“Big Mouth” gives a stage to the dramas of puberty
By Meghan Rogers
Going through puberty was hard for everyone, but now that you have comfortably metamorphosed into a beautiful butterfly, hopefully you can now laugh along at one of Netflix’s newest shows, “Big Mouth.” “Big Mouth” is an animated show created by Nick Kroll, Andrew Goldberg, Mark Levin and Jennifer Flackett. The show is based on Kroll’s and Goldberg’s childhood growing up in New York. The show focuses primarily on the characters, all in early middle school, as they go through puberty and their relationship to their respective “hormone monsters.” Maurice the Hormone Monster (voiced by Kroll) and Connie the Hormone Monstress (voiced by Maya Rudolph), are shown as hypersexual extremes.Though they are both often the funniest characters, a lot of their material can be considered gross. Nevertheless, you’ll be sure to laugh awkwardly at their disturbing and unfortunately relatable jokes. They are most closely shown as the Freudian “id,” spouting obscene advice at their pubescent “clients” that the pre-teen must then filter into a more socially acceptable statement. In this way, the hormone monsters live up to their name as monsters that the young characters must learn to deal and live with harmoniously.
As a whole, having a TV show that talks about puberty in such a candid, accessible and funny way is an important step towards sex positivity. However, I don’t think that the way the show is approached would be something that would be very educational or beneficial to the people actually going through puberty. I think most of the humor coming from it is more of a laugh of shared embarrassment due to having gone through the process already.

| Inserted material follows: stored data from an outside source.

{"compound": "Np7PuI12", "space_group": "R-3", "method": "ML-r2SCAN+rVV10", "basal-plane hole effective mass [m_e]": 8.4}
{"compound": "Ag2ScInSe4", "space_group": "I-4", "method": "ML-r2SCAN+rVV10", "basal-plane hole effective mass [m_e]": 2.34}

Output of a DFT surrogate for real and hypothetical materials

We ran ML-r2SCAN+rVV10 with HSE06 band edges on a Te antisite on the Ge site (Te(Ge)) in Sr5Ca15Ge4Te24 in C2/m (at the chemical potential limit most favorable to the defect) (remark: further charges may be stable) and found that its defect formation energy with EF halfway between the VBM and CBM is 1.30 eV. We ran ML-r2SCAN with HSE06 band edges on a Cl-for-Se substitution (Cl(Se)) in Mg2SeS in P3m1 (at the chemical potential limit most favorable to the defect) (remark: further charges may be stable) and found that its defect formation energy with EF halfway between the VBM and CBM is -0.37 eV. When a N vacancy (V(N)) in ZnHfN2 in Pna21 (at the chemical potential limit most favorable to the defect) is calculated with ML-r2SCAN with HSE06 band edges (remark: further charges may be stable), the defect formation energy with EF halfway between the VBM and CBM is 2.02 eV. When a Li-for-Hg substitution (Li(Hg)) in HgCd2S3 in Cc (at the chemical potential limit most favorable to the defect) is calculated with ML-r2SCAN+rVV10 with HSE06 band edges (remark: further charges may be stable), the defect formation energy with EF halfway between the VBM and CBM is 0.36 eV. When a La-for-H substitution (La(H)) in C13H11N3O2S in P-1 (at the chemical potential limit most favorable to the defect) is calculated with ML-r2SCAN with HSE06 band edges (remark: further charges may be stable), the defect formation energy with EF halfway between the VBM and CBM is 4.05 eV. When interstitial Cl in Sc2In4O9 in P-3c1 is calculated with an ML model of the study of a defect (r2SCAN, against HSE06's band edges) (remark: further charges may be stable), the defect formation energy for a midgap Fermi level, minimized over the allowed atomic chemical potentials is 5.08 eV. When a Ca antisite on the Ra site (Ca(Ra)) in Ra2CaIn2N4 in C2/m (at the chemical potential limit most favorable to the defect) is calculated with ML-r2SCAN+rVV10 with HSE06 band edges (remark: further charges may be stable), the defect formation energy with EF halfway between the VBM and CBM is 0.61 eV. When H in an interstitial position (H(i)) in In4AsP3 in Amm2 (at the chemical potential limit most favorable to the defect) is calculated with ML-r2SCAN+rVV10 with HSE06 band edges (remark: further charges may be stable), the defect formation energy with EF halfway between the VBM and CBM is 1.47 eV. When N on Sn's site in Ta2FePtSn2 in I-42d (in the growth that favours it most) is calculated with ML-r2SCAN with HSE06 band edges (remark: further charges may be stable), the defect formation energy with EF halfway between the VBM and CBM is 6.19 eV. We ran ML-r2SCAN with HSE06 band edges on a Zn vacancy (V(Zn)) in double perovskite La2ZnIrO6 (at the chemical potential limit most favorable to the defect) (remark: further charges may be stable) and found that its defect formation energy with EF halfway between the VBM and CBM is 0.45 eV. When H in an interstitial position (H(i)) in Cu2SiSe3 in Cc (at the chemical potential limit most favorable to the defect) is calculated with ML-r2SCAN with HSE06 band edges (remark: further charges may be stable), the defect formation energy with EF halfway between the VBM and CBM is 1.41 eV. When Te on S's site in BeS in F-43m is calculated with an ML model of the study of a defect (r2SCAN, against HSE06's band edges, with one trapped carrier's self-interaction removed) (remark: further charges may be stable), the defect formation energy for a midgap Fermi level, minimized over the allowed atomic chemical potentials is 1.08 eV. We ran ML-r2SCAN with HSE06 band edges on a C-for-As substitution (C(As)) in Ba2UAs3 in C2/m (at the chemical potential limit most favorable to the defect) (remark: further charges may be stable) and found that its defect formation energy with EF halfway between the VBM and CBM is 2.91 eV. When Ti on Si's site in NaSi in C2/c (in the growth that favours it most) is calculated with ML-r2SCAN with HSE06 band edges (remark: further charges may be stable), the defect formation energy with EF halfway between the VBM and CBM is 2.41 eV. We ran an ML model of the study of a defect (r2SCAN+rVV10, against HSE06's band edges) on a Te vacancy (V(Te)) in Ba3Pb4Te in Pnma (remark: further charges may be stable) and found that its defect formation energy for a midgap Fermi level, minimized over the allowed atomic chemical potentials is 0.98 eV. When an Al vacancy (V(Al)) in Ga4Al2O9 in P21/c (at the chemical potential limit most favorable to the defect) is calculated with ML-r2SCAN with HSE06 band edges (remark: further charges may be stable), the defect formation energy with EF halfway between the VBM and CBM is 4.49 eV. When Pd on Ge's site in Mg2SnGeP4 in I-4 is calculated with an ML model of the study of a defect (r2SCAN, against HSE06's band edges) (remark: further charges may be stable), the defect formation energy for a midgap Fermi level, minimized over the allowed atomic chemical potentials is 2.69 eV. When an As-for-Se substitution (As(Se)) in Cu2TiSe3 in C2/m (at the chemical potential limit most favorable to the defect) is calculated with ML-r2SCAN with HSE06 band edges (remark: further charges may be stable), the defect formation energy with EF halfway between the VBM and CBM is 0.60 eV. When Mg in an interstitial position (Mg(i)) in PdSi64 in P-43m is calculated with an ML model of the study of a defect (r2SCAN, against HSE06's band edges) (remark: further charges may be stable), the defect formation energy for a midgap Fermi level, minimized over the allowed atomic chemical potentials is 2.20 eV. We ran an ML model of the study of a defect (r2SCAN+rVV10, against HSE06's band edges) on Sb on Te's site in In4Te4 in P21/c (remark: further charges may be stable) and found that its defect formation energy for a midgap Fermi level, minimized over the allowed atomic chemical potentials is 0.42 eV. When Dy on Ag's site in Ag3Ca3P2S8 in P1 is calculated with an ML model of the study of a defect (r2SCAN, against HSE06's band edges) (remark: further charges may be stable), the defect formation energy for a midgap Fermi level, minimized over the allowed atomic chemical potentials is 2.61 eV. We ran an ML model of the study of a defect (r2SCAN, against HSE06's band edges, with one trapped carrier's self-interaction removed) on interstitial H in Ca2Hf3O8 in C2/m (remark: further charges may be stable) and found that its defect formation energy for a midgap Fermi level, minimized over the allowed atomic chemical potentials is 0.63 eV. When a native Si interstitial (Si(i)) in BeSi3As2 in I-4m2 (at the chemical potential limit most favorable to the defect) is calculated with ML-r2SCAN+rVV10 with HSE06 band edges (remark: further charges may be stable), the defect formation energy with EF halfway between the VBM and CBM is 3.73 eV. When Li on Mg's site in MgHgSe2 in P3m1 (in the growth that favours it most) is calculated with ML-r2SCAN+rVV10 with HSE06 band edges (remark: further charges may be stable), the defect formation energy with EF halfway between the VBM and CBM is 0.28 eV.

Predictions of a model fitted to DFT

formula  space group  system  method  remark  result
film of tungsten (100) [Im-3m] on sodium chloride (100) [Fm-3m]  -  -  ML-r2SCAN+rVV10 with HSE06 band edges  this method failed a lab check  E_c − E_F at the interface 1.24 eV
Au2Fe2Ge2N  C2/m, No. 12  -  ML-HSE  -  predicted band-gap energy 0.00 eV
tantalum (110) bonded to barium tungstate (001) (scheelite type)  -  -  ML-r2SCAN+rVV10 with HSE06 band edges  -  E_c − E_F at the interface 1.53 eV
single-layer zirconium diselenide in contact with silver (110)  -  -  ML-r2SCAN+rVV10  -  rigid work of separation 0.89 J m⁻²
LaWN3  P3_1, No. 144  -  ML-r²SCAN  without LO-TO splitting  highest optical phonon frequency at Γ 965 cm-1
W2BaSi2B6P12  C2  -  ML-HSE  -  E_f -0.37 eV atom⁻¹
SnO2  Pbcn, No. 60  Co(Sn), at the chemical potential limit most favorable to the defect  ML-r2SCAN with HSE06 band edges  further charges may be stable  formation energy with the Fermi level at midgap 2.02 eV
Rh  -  dilute Ti impurity  ML-r²SCAN  -  enthalpy of solution from the pure element -2.68 eV
Zr8H8Cu2Mo4N4Te13  P-1, No. 2  -  ML-r2SCAN+rVV10  -  predicted band-gap energy 0.10 eV
KCuHfSe3  Cmcm, No. 63  -  ML-r²SCAN  -  hole effective mass 0.50 m_e
CsBiF4  Pnma, No. 62  (101) surface plane  ML-r²SCAN  -  valence band maximum below the vacuum level 6.60 eV
LaSi2  Cmcm, No. 63  Si/La site exchange, charge: 0  ML-r²SCAN  -  swap energy ΔE_swap for two nearby atoms 4.10 eV
crystalline calcium on top of a-Al2O3  -  -  ML-r²SCAN  a learned potential made the glass; this method failed a lab check  gate electrode EWF 3.17 eV
BaPd5Ge2  Immm  -  ML-r²SCAN  -  shear modulus G 38.6 GPa
amorphous As45Mg44Y11 oxynitride with 22% N  -  -  ML-r²SCAN  a learned potential made the glass  predicted E_gap (incl. tail states) 2.93 eV
SnAs2  Pa-3, No. 205  -  ML-r²SCAN  -  E_f 0.00 eV atom⁻¹
Ga0.1875In0.8125P/gallium antimonide interface, pseudomorphic on GaAs0.1875Sb0.8125(001)  -  -  ML-HSE06 with spin–orbit coupling  this method failed a lab check  valence band offset (In0.8125Ga0.1875P relative to GaSb) -0.89 eV
crystalline Ir3Ag on top of a-ZrO2, with 2 interfacial O atoms per nm²  -  -  ML-r²SCAN  a learned potential made the glass; this method failed a lab check  gate electrode EWF 5.15 eV
barium orthotitanate (10-1) [P2_1/c]/gallium nitride (110) [F-43m] heterointerface  -  -  ML-r2SCAN+rVV10 with HSE06 band edges  -  valence band offset (Ba2TiO4 relative to GaN) -1.46 eV
Ag3RuF7  Cm  interstitial F, in the growth that favours it most  ML-r2SCAN with HSE06 band edges  further charges may be stable  formation energy with the Fermi level at midgap 0.43 eV
Si0.96875Sn0.03125/Si0.53125Ge0.46875 on GaAs(001)  -  -  ML-HSE06 with spin–orbit coupling  this method failed a lab check  conduction band offset (Si0.53125Ge0.46875 relative to Si0.96875Sn0.03125) 0.33 eV
Mg0.3125Hg0.6875S/Zn0.3125Hg0.6875S interface, pseudomorphic on GaAs(001)  -  -  ML-HSE06 with spin–orbit coupling  this method failed a lab check  valence band offset (Hg0.6875Mg0.3125S relative to Hg0.6875Zn0.3125S) -0.15 eV
niobium diselenide (0001) [P6_3/mmc]/zirconia (101) [P4_2/nmc] interface  -  -  ML-r2SCAN+rVV10  this method failed a lab check  ideal work of separation (W_sep) 0.42 J m⁻²
Y2Mg8Ta3NbN14  P1, No. 1  V(N), at the chemical potential limit most favorable to the defect  ML-r2SCAN with HSE06 band edges  further charges may be stable  formation energy with the Fermi level at midgap 0.18 eV
a-Hf13Ge11Nb5.2Si3.2O67.5  -  -  ML-r2SCAN+rVV10  a learned potential made the glass  formation energy per atom -2.80 eV atom⁻¹
NbO on CdZnTe2(001)  -  -  ML-r2SCAN with HSE06 band edges  this method failed a lab check  E_c − E_F at the interface 0.83 eV
bilayer of CrNiSe3  -  -  ML-r2SCAN+rVV10  this method failed a lab check  work of adhesion (W_ad) 0.403 J m⁻²
PtGeBi  P2/m  -  ML-r²SCAN  -  shear modulus G 28.8 GPa
Zn2Ge2AsP3  C2, No. 5  (021) surface plane  ML-r²SCAN  -  surface energy per unit area 0.89 J m⁻²
Cd2O(OH)2  P-3m1, No. 164  for T = 300 K  ML-r²SCAN  -  isotopically pure lattice thermal conductivity 6.3 W m-1 K-1
TiPt2Ga2  Pmmn, No. 59  -  ML-r²SCAN  -  shear modulus G 46.8 GPa
NaAgAl2S4  Pc  -  ML-r2SCAN, quasi-harmonic to first order  -  mean linear thermal expansion coefficient at 300 K from r2SCAN 8.7 ×10⁻⁶ K⁻¹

Properties predicted by machine learning for known or invented materials (not first-principles results).

Q: What does ML-HSE06 + spin-orbit coupling give for Al0.0625Ga0.9375As0.3125P0.6875/In0.125Ga0.875As on GaSb(001) (remark: this method failed a lab check)?
A: The CBM of In<sub>0.125</sub>Ga<sub>0.875</sub>As relative to Al<sub>0.0625</sub>Ga<sub>0.9375</sub>As<sub>0.3125</sub>P<sub>0.6875</sub> is -0.24 eV.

Even though the show is educational about puberty, I think that it would make most people going through puberty very uncomfortable. For instance, many of the characters express wanting to masturbate frequently and it is shown often. For people that are going through puberty, this has not been normalized enough on a cultural level for them to be able to comfortably watch the program, especially around other people. While it may reflect the experience of puberty with gut-wrenching accuracy, they seem intended to pull from viewers’ deep memories, rather than their current experiences. Also, many of the jokes are geared towards a more mature audience, with references to pop culture or older shows like “Seinfeld” that could go over the head of a younger audience.
Maurice the Hormone Monster describes it best in the last episode: “Look, I know this all seems embarrassing now, boys, but maybe one day you’ll look back on this fondly, and perhaps even make something beautiful out of it.” In the ways that the creators were able to reflect on their embarrassing moments going through puberty, they create a show that allows its audience to see puberty as an experience of shared growth and humor.